> _WORK ORDER_: According to the bankruptcy article below, why may filing for Chapter 13 save a home that is on the brink of foreclosure? Explain in one to three sentences.

One of the biggest concerns people have when they consider filing for bankruptcy is whether they will lose their home. In many cases, it is this fear that holds people back from filing for bankruptcy – even though the fear is unfounded and they could be getting relief from their overwhelming debt.
How your personal property is affected depends on the type of bankruptcy you choose. One type will actually help you save your home if it’s on the brink of foreclosure, and another type may let you keep your home while liquidating many of your debts. It’s important to talk with your bankruptcy attorney to know what your options are and how they will affect your home.
Here’s what you are likely to learn:
Chapter 13 Bankruptcy
Chapter 13 bankruptcy is usually referred to as a “debt restructuring plan” or a “wage earner’s plan.” This type of bankruptcy looks at what you owe and what you are able to pay, and it creates a 3- to 5-year repayment plan. You end up paying less in interest and penalties, and some of your debt may be discharged at the end.
If you’re home is on the brink of foreclosure, filing for Chapter 13 bankruptcy may save it. Your missed mortgage payments can be added to your bankruptcy repayment plan, helping you to catch up on your mortgage and save your home from potential action. Bankruptcy cannot save your home if foreclosure proceedings have already begun.

> _DATASET SECTION_:
First-principles data

Pb1 S2 Sn1 in R-3m, No. 166, (10-10)-oriented surface, 4.8-Å-thick slab by GGA-PBEsol => calculated smallest direct gap 0.889 eV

> _TASK ANSWER_: Missed mortgage payments can be added to the Chapter 13 repayment plan. This helps the homeowner catch up on the mortgage and save the home from potential action.